Needles and Straw in a Haystack: Posterior concentration for possibly sparse sequences

TL;DR

This paper studies Bayesian methods for sparse multivariate normal means, analyzing how different priors influence the posterior's ability to accurately identify nonzero components and concentrate around the true mean vector.

Contribution

It characterizes the performance of various hierarchical priors in sparse Bayesian inference, highlighting which priors lead to optimal posterior concentration.

Findings

Certain priors achieve optimal posterior contraction rates.

Gaussian priors on nonzero coefficients can lead to suboptimal results.

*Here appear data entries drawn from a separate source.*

DFT results

HgCd5S3Se3 (P3m1) by WC → directional harmonic mean hole mass ⟨1/mh*⟩⁻¹ 0.168 mₑ
NaGaPH (P3m1) by TASK (remark: doubtful) → directional harmonic mean hole mass ⟨1/mh*⟩⁻¹ 0.292 mₑ
Cs2Al2As2S (C2/m) by mBJ → directional harmonic mean hole mass ⟨1/mh*⟩⁻¹ 0.659 mₑ
NaMgSb (F-43m) by DFT (PBEsol) → directional harmonic mean hole mass ⟨1/mh*⟩⁻¹ 0.222 mₑ, GH 20.91 GPa, isotropic Young's modulus in the Voigt–Reuss–Hill (VRH) scheme 52.10 GPa, elastic constant C11 62.27 GPa, elastic constant C12 20.12 GPa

Calculated properties

Crystal & Space group & Method & Mean distance from the Pd site to its first shell of neighbours [Å] \\
\hline
Pd3Ag3Sn2 & Pm & PBEsol & 2.786 \\
Fe3Pd5 & Pm & PBEsol & 2.760 \\
Pt2Co2SiPd3 & Pm & PBEsol & 2.642 \\
Ag2PdSn & Pm & PBE & 2.928 \\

First-principles data

Task: estimate the r²SCAN result for Ta2S [Pbcm].
Answer: mean interband ε2 from 800 to 2500 nm 30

Compound & Symmetry & Theory & Result \\
\hline
cubic Al₄GeP₃ & P-43m, no. 215 & DFT (r2SCAN) & volume 21.4 A^3/atom \\
monoclinic Hf₄SbN₄Te & P2/m, no. 10 & DFT (r2SCAN) & magnetization M 0.00 Bohr magnetons per atom \\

DFT results

We ran rVV10 on a sheet of AlAsSiS (P3m1) (2 layers) (remark: doubtful) and found that its ionization potential is 5.78 eV.
We ran rMS-RPBEl on the (010) monoclinic Rb2SrSn2Se4 surface (C2/m) (8.4 Å thick) and found that its CBM depth below vacuum is 2.43 eV.
We ran r²SCAN on the (10-11) hexagonal HfNi6Si6 surface (P6/mmm) (7.4 Å thick) and found that its density of states within about 0.2 eV of the Fermi energy is 0.617 states/eV per atom.
When a neutral vacant Al site in rhombohedral BaCaCuAl (R3m) (28-site supercell) is calculated with TM, the density of states within about 0.4 eV of the Fermi energy is 0.930 states/eV per atom.
When the (100) surface of KHBr2 (I4/mcm) (10.9 Å film) is calculated with DFT-LDA, the CBM depth below vacuum is 2.65 eV.
We ran r2SCAN+SOC on a neutral vacant Nb site (site 1 of 5) in tetragonal TaNb14Sn (P4/mmm) (32-atom simulation cell, with respect to the elemental phases) (remark: doubtful: it includes the strain energy of another functional's geometry) and found that its energy of formation is 2.70 eV.
When the (11-20) trigonal Y2CF2 surface (P-3m1) (7.3 Å thick) is calculated with r2SCAN+D3(BJ), the CBM depth below vacuum is 1.60 eV.
We ran SCAN+rVV10 on the (010) monoclinic Bi3InS6 surface (P2_1/m) (8.0 Å thick) and found that its ionization potential is 5.75 eV.
When a neutral vacant Ge site in tetragonal MnGaGe (I4/mmm) (30-site supercell) is calculated with r2SCAN+rVV10, the density of states within about 0.4 eV of the Fermi energy is 0.486 states/eV per atom, the spin polarization P close to the Fermi level is -23.77 %, the net spin magnetization integrated over the cell is 31.43 μB and the maximum local spin moment is 3.398 μB.
When a neutral Au-on-Ga antisite defect in tetragonal Ba5Au2Ga (I4/mcm) (32-atom simulation cell, with respect to the elemental phases) is calculated with r²SCAN, the energy of formation is -0.70 eV.
We ran r2SCAN+SOC on a neutral Si-on-Pd antisite (11-fold site) in BaPd6Si4 (P-6m2) (33-atom cell, from the pure elements) (remark: doubtful: it includes the strain energy of another functional's geometry) and found that its energy of formation is 2.30 eV.
When an As-on-Ge substitution in hexagonal Mg3PtGa3Ge2 (P-62m) (As doping level: 25%) is calculated with DFT-LDA, the density of states within about 0.4 eV of the Fermi energy is 0.223 states/eV per atom.
When the (101) surface of Mg4NbPd5 (P4/mmm) (8.7 Å film) is calculated with GGA-PBEsol, the work function φ is 3.88 eV.
When the (010) monoclinic LiSnBr3 surface (P2_1/m) (8.6 Å thick) is calculated with MS-PBEl (remark: doubtful: it includes the strain energy of another functional's geometry), the surface energy σ is 0.04 J/m2.
When the (010) orthorhombic CaNi2P4 surface (Fddd) (6.9 Å thick) is calculated with HSE, the work function φ is 3.90 eV.
When orthorhombic Au6Mg5Cu3 (Amm2) is calculated with GGA-PBEsol, the formation enthalpy is -0.29 eV/atom.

Simulation summary

Rb3LiU3S8 (space group No. 166) / r²SCAN+rVV10 / conduction-band effective mass parallel to the ab plane 3.0 m_e
Sr2Zn(SeO3)3 (space group No. 2) / r2SCAN meta-GGA / effective mass mn* for electrons 3° away from the a axis 2.6 m_e / conduction-band effective mass 6° off the ac-plane normal 4.3 m_e / electron effective mass in a direction tilted 19 degrees from the c axis 11 m_e
RhF6 (space group No. 62) / r²SCAN+rVV10 / electron effective mass along b 28 m_e / electron mass parallel to the a-axis 39 m_e
Tl4PuO5 (space group I4/m) / r2SCAN meta-GGA / conduction-band effective mass parallel to the ab plane 12 m_e / electron mass parallel to the c-axis 2.8 m_e
Cs3Mn2Br7 (space group No. 139) / r²SCAN+U+rVV10 / conduction-band effective mass parallel to the ab plane 0.33 m_e / electron mass parallel to the c-axis 1.1 m_e
Sr4As2O (space group No. 11) / r²SCAN+rVV10 / effective mass of electrons normal to the (100) plane 0.16 m_e / electron effective mass along b 0.18 m_e / electron mass parallel to the c-axis 0.40 m_e
Rb3K3MgBr8 (space group No. 166) / r²SCAN+rVV10 / conduction-band effective mass parallel to the ab plane 0.43 m_e / electron mass parallel to the c-axis 0.44 m_e
Na3ThF7 (space group No. 8) / r2SCAN meta-GGA / electron mass parallel to the a-axis 0.72 m_e / electron effective mass along b 0.76 m_e / electron effective mass perpendicular to the ab plane 0.82 m_e
Li2CeAgBi2 (space group No. 164) / r2SCAN meta-GGA / conduction-band effective mass parallel to the ab plane 0.42 m_e / electron mass parallel to the c-axis 0.62 m_e
Cu2Mg(PO4)2 (space group No. 1) / r2SCAN meta-GGA / effective electron mass at 8° to the [10−1] direction 42 m_e
RaSrCrAmO6 (space group C2/c) / r²SCAN+U / electron mass parallel to the a-axis 1.8 m_e / electron effective mass along b 2.0 m_e / electron mass parallel to the c-axis 4.9 m_e
Li3Cr2TiS6 (space group No. 12) / r2SCAN meta-GGA / effective electron mass at 23° to the [101] direction 1.3 m_e / electron effective mass along b 1.4 m_e / effective electron mass at 18° to the [10−1] direction 3.5 m_e
Cu12Mo3O16(SO4)5 (space group Pm) / r2SCAN meta-GGA / electron effective mass along b 0.65 m_e
PdClF2 (space group No. 1) / r2SCAN meta-GGA / effective electron mass at 5° to the [011] direction 1.4 m_e / electron effective mass at 8° from the normal to the bc plane 6.2 m_e / effective electron mass at 8° to the [01−1] direction 28 m_e
C14H18CuMo4N10O13 (space group No. 2) / r²SCAN+rVV10 / electron effective mass along b 4.4 m_e
C7H7N3O2 (space group Pc) / r²SCAN+rVV10 / electron effective mass in a direction tilted 6 degrees from the c axis 1.2 m_e / electron effective mass at 6° from the normal to the bc plane 7.5 m_e / electron effective mass along b 9.5 m_e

Simulation studies illustrate theoretical findings.

Abstract

We consider full Bayesian inference in the multivariate normal mean model in the situation that the mean vector is sparse. The prior distribution on the vector of means is constructed hierarchically by first choosing a collection of nonzero means and next a prior on the nonzero values. We consider the posterior distribution in the frequentist set-up that the observations are generated according to a fixed mean vector, and are interested in the posterior distribution of the number of nonzero components and the contraction of the posterior distribution to the true mean vector. We find various combinations of priors on the number of nonzero coefficients and on these coefficients that give desirable performance. We also find priors that give suboptimal convergence, for instance, Gaussian priors on the nonzero coefficients. We illustrate the results by simulations.